◆ WHAT YOU HAVE TO DO
Print every line exactly as it appears in the material below.
*** Opening SOURCE DATA ***
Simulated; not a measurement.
{"formula": "AgTiF5", "space_group": "C2/c", "property": "electric field gradients and quadrupole couplings", "method": {"name": "r²SCAN", "program": "dft", "known_error": "In our tests on 74 crystals, 83 quadrupole couplings of various elements lay typically 10% from the measured ones, and within 25% four times in five, though small ones can be far off."}, "notes": ["The gradients are for atoms at rest. Vzz is the tensor's principal value of largest size. A coupling is the size of eQVzz/h, for the isotope's tabulated quadrupole moment Q (Stone, IAEA, INDC(NDS)-0833, 2021). A site's number counts its element's sites in the structure's order.", "The remaining notes are on the crystal's structure and ground state.", "r²SCAN puts Cu's and Ag's filled d levels too high, so such a compound's gap is typically 1 to 2 eV too narrow, and can close."], "caution": "Some of these results are doubtful; see the notes after them.", "values": {"sites": {"Ag": {"Vzz_1e21_V_per_m2": 4.41, "asymmetry": 0.92}, "Ti": {"Vzz_1e21_V_per_m2": 8.21, "asymmetry": 0.35, "Vzz_axis": "towards a neighbouring F", "isotope": "49Ti", "quadrupole_coupling_size_MHz": 49.0, "highest_NQR_line_MHz": 10.4}, "F1": {"Vzz_1e21_V_per_m2": 9.7, "asymmetry": 0.05}, "F2": {"Vzz_1e21_V_per_m2": 5.96, "asymmetry": 0.47}, "F3": {"Vzz_1e21_V_per_m2": -5.77, "asymmetry": 0.54}}}, "structure": {"cell": {"a": 7.769, "b": 8.137, "c": 7.632, "beta": 118.66}, "sites": [["Ag", "4a", 0, 0, 0], ["Ti", "4b", 0, 0.5, 0], ["F", "4e", 0, 0.448, 0.25], ["F", "8f", 0.0355, 0.2823, 0.9668], ["F", "8f", 0.2299, 0.0298, 0.362]], "relaxed_in": "r²SCAN", "starting_structure": "a guess, made by putting other elements into another crystal's structure, and relaxing or resizing it with learned potentials"}, "ground_state": {"method": "r²SCAN", "program": "dft", "energy_above_hull_meV_per_atom": 3, "magnetic_order": "none"}, "notes_on_the_results": {"notes": ["Where the asymmetry is near 1, Vzz's sign and axis say little."]}, "run_times": {"this_property": ["r²SCAN single point with electric field gradients (14 atoms, 180 k-points): 18 s on 4 vCPUs (AMD EPYC)."]}}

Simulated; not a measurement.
{"formula": "CaZnSbF", "space_group": "P4/nmm", "property": "elastic stiffness", "method": {"name": "r²SCAN, from the stresses under strains of about 1% with the atoms relaxed, at 0 K", "program": "dft", "known_error": "In our tests of r²SCAN on semiconductors and insulators without moments, the bulk modulus was typically 6% from the measured one (167 crystals), and the shear modulus 4%, mostly too high (57)."}, "notes": ["The constants are the independent ones, in Voigt's notation, with x along a and y in the plane of a and b.", "The first three moduli are a polycrystal's, as Hill's means of Reuss's and Voigt's bounds, and they give the sound speeds and the Debye temperature. The hydrostatic bulk modulus is a single crystal's, in the limit of zero pressure. The minimum conductivity is Cahill's estimate of what vibrations alone would carry in the same solid fully disordered, at high temperature, and isn't the crystal's.", "An elastically stable crystal can still have unstable vibrations.", "The values leave out spin–orbit coupling.", "The remaining notes are on the crystal's structure and ground state.", "With spin–orbit coupling a gap in r²SCAN is usually too narrow, so it needn't be nearer the real one than the gap without."], "caution": "The crystal's structure or ground state is in some doubt; see the notes after the results.", "values": {"bulk_modulus_GPa": 56.2, "shear_modulus_GPa": 20.9, "young_modulus_GPa": 55.8, "poisson_ratio": 0.33, "elastically_stable": true, "elastic_constants_GPa": {"C11": 124, "C12": 18.9, "C13": 36.3, "C33": 78.8, "C44": 14.9, "C66": 11.3}, "density_g_per_cm3": 5.13, "hydrostatic_bulk_modulus_GPa": 55.6, "bulk_modulus_bounds_GPa": [55.6, 56.8], "shear_modulus_bounds_GPa": [17.8, 24.0], "universal_anisotropy_index": 1.8, "bulk_over_shear_modulus": 2.69, "young_moduli_along_x_y_z_GPa": [108, 108, 60.4], "linear_compressibilities_along_x_y_z_per_TPa": [4.91, 4.91, 8.17], "longitudinal_sound_speed_km_per_s": 4.05, "transverse_sound_speed_km_per_s": 2.02, "mean_sound_speed_km_per_s": 2.26, "debye_temperature_K": 249, "minimum_lattice_thermal_conductivity_W_per_m_K": 0.61}, "structure": {"origin_choice": 2, "cell": {"a": 4.162, "c": 9.204}, "sites": [["Ca", "2c", 0.25, 0.25, 0.3717], ["Zn", "2a", 0.75, 0.25, 0], ["Sb", "2c", 0.25, 0.25, 0.812], ["F", "2b", 0.75, 0.25, 0.5]], "relaxed_in": "r²SCAN", "starting_structure": "a calculated one from the Alexandria database"}, "ground_state": {"method": "r²SCAN", "program": "dft", "energy_above_hull_meV_per_atom": 44, "magnetic_order": "none"}, "notes_on_the_results": {"notes": ["The remaining notes are on the crystal's structure and ground state.", "Without spin–orbit coupling, a narrow gap in r²SCAN of a compound of Sb, Te, Hg or Tl can be too wide as well as too narrow."]}, "run_times": {"this_property": ["r²SCAN relaxation in a fixed cell for the elastic constants, 4 runs (8 atoms, 294 k-points): from 10 s (3 steps) to 16 s (4 steps) on 16 vCPUs (AMD EPYC), summing to 53 s.", "r²SCAN relaxation in a fixed cell for the elastic constants (8 atoms, 294 k-points, 3 steps): 16 s on 4 vCPUs (AMD EPYC).", "Together these used 15 vCPU-minutes."]}}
*** Closing SOURCE DATA ***
◆ RESPONSE FOR THIS EXERCISE
Simulated; not a measurement.
{"formula": "AgTiF5", "space_group": "C2/c", "property": "electric field gradients and quadrupole couplings", "method": {"name": "r²SCAN", "program": "dft", "known_error": "In our tests on 74 crystals, 83 quadrupole couplings of various elements lay typically 10% from the measured ones, and within 25% four times in five, though small ones can be far off."}, "notes": ["The gradients are for atoms at rest. Vzz is the tensor's principal value of largest size. A coupling is the size of eQVzz/h, for the isotope's tabulated quadrupole moment Q (Stone, IAEA, INDC(NDS)-0833, 2021). A site's number counts its element's sites in the structure's order.", "The remaining notes are on the crystal's structure and ground state.", "r²SCAN puts Cu's and Ag's filled d levels too high, so such a compound's gap is typically 1 to 2 eV too narrow, and can close."], "caution": "Some of these results are doubtful; see the notes after them.", "values": {"sites": {"Ag": {"Vzz_1e21_V_per_m2": 4.41, "asymmetry": 0.92}, "Ti": {"Vzz_1e21_V_per_m2": 8.21, "asymmetry": 0.35, "Vzz_axis": "towards a neighbouring F", "isotope": "49Ti", "quadrupole_coupling_size_MHz": 49.0, "highest_NQR_line_MHz": 10.4}, "F1": {"Vzz_1e21_V_per_m2": 9.7, "asymmetry": 0.05}, "F2": {"Vzz_1e21_V_per_m2": 5.96, "asymmetry": 0.47}, "F3": {"Vzz_1e21_V_per_m2": -5.77, "asymmetry": 0.54}}}, "structure": {"cell": {"a": 7.769, "b": 8.137, "c": 7.632, "beta": 118.66}, "sites": [["Ag", "4a", 0, 0, 0], ["Ti", "4b", 0, 0.5, 0], ["F", "4e", 0, 0.448, 0.25], ["F", "8f", 0.0355, 0.2823, 0.9668], ["F", "8f", 0.2299, 0.0298, 0.362]], "relaxed_in": "r²SCAN", "starting_structure": "a guess, made by putting other elements into another crystal's structure, and relaxing or resizing it with learned potentials"}, "ground_state": {"method": "r²SCAN", "program": "dft", "energy_above_hull_meV_per_atom": 3, "magnetic_order": "none"}, "notes_on_the_results": {"notes": ["Where the asymmetry is near 1, Vzz's sign and axis say little."]}, "run_times": {"this_property": ["r²SCAN single point with electric field gradients (14 atoms, 180 k-points): 18 s on 4 vCPUs (AMD EPYC)."]}}

Simulated; not a measurement.
{"formula": "CaZnSbF", "space_group": "P4/nmm", "property": "elastic stiffness", "method": {"name": "r²SCAN, from the stresses under strains of about 1% with the atoms relaxed, at 0 K", "program": "dft", "known_error": "In our tests of r²SCAN on semiconductors and insulators without moments, the bulk modulus was typically 6% from the measured one (167 crystals), and the shear modulus 4%, mostly too high (57)."}, "notes": ["The constants are the independent ones, in Voigt's notation, with x along a and y in the plane of a and b.", "The first three moduli are a polycrystal's, as Hill's means of Reuss's and Voigt's bounds, and they give the sound speeds and the Debye temperature. The hydrostatic bulk modulus is a single crystal's, in the limit of zero pressure. The minimum conductivity is Cahill's estimate of what vibrations alone would carry in the same solid fully disordered, at high temperature, and isn't the crystal's.", "An elastically stable crystal can still have unstable vibrations.", "The values leave out spin–orbit coupling.", "The remaining notes are on the crystal's structure and ground state.", "With spin–orbit coupling a gap in r²SCAN is usually too narrow, so it needn't be nearer the real one than the gap without."], "caution": "The crystal's structure or ground state is in some doubt; see the notes after the results.", "values": {"bulk_modulus_GPa": 56.2, "shear_modulus_GPa": 20.9, "young_modulus_GPa": 55.8, "poisson_ratio": 0.33, "elastically_stable": true, "elastic_constants_GPa": {"C11": 124, "C12": 18.9, "C13": 36.3, "C33": 78.8, "C44": 14.9, "C66": 11.3}, "density_g_per_cm3": 5.13, "hydrostatic_bulk_modulus_GPa": 55.6, "bulk_modulus_bounds_GPa": [55.6, 56.8], "shear_modulus_bounds_GPa": [17.8, 24.0], "universal_anisotropy_index": 1.8, "bulk_over_shear_modulus": 2.69, "young_moduli_along_x_y_z_GPa": [108, 108, 60.4], "linear_compressibilities_along_x_y_z_per_TPa": [4.91, 4.91, 8.17], "longitudinal_sound_speed_km_per_s": 4.05, "transverse_sound_speed_km_per_s": 2.02, "mean_sound_speed_km_per_s": 2.26, "debye_temperature_K": 249, "minimum_lattice_thermal_conductivity_W_per_m_K": 0.61}, "structure": {"origin_choice": 2, "cell": {"a": 4.162, "c": 9.204}, "sites": [["Ca", "2c", 0.25, 0.25, 0.3717], ["Zn", "2a", 0.75, 0.25, 0], ["Sb", "2c", 0.25, 0.25, 0.812], ["F", "2b", 0.75, 0.25, 0.5]], "relaxed_in": "r²SCAN", "starting_structure": "a calculated one from the Alexandria database"}, "ground_state": {"method": "r²SCAN", "program": "dft", "energy_above_hull_meV_per_atom": 44, "magnetic_order": "none"}, "notes_on_the_results": {"notes": ["The remaining notes are on the crystal's structure and ground state.", "Without spin–orbit coupling, a narrow gap in r²SCAN of a compound of Sb, Te, Hg or Tl can be too wide as well as too narrow."]}, "run_times": {"this_property": ["r²SCAN relaxation in a fixed cell for the elastic constants, 4 runs (8 atoms, 294 k-points): from 10 s (3 steps) to 16 s (4 steps) on 16 vCPUs (AMD EPYC), summing to 53 s.", "r²SCAN relaxation in a fixed cell for the elastic constants (8 atoms, 294 k-points, 3 steps): 16 s on 4 vCPUs (AMD EPYC).", "Together these used 15 vCPU-minutes."]}}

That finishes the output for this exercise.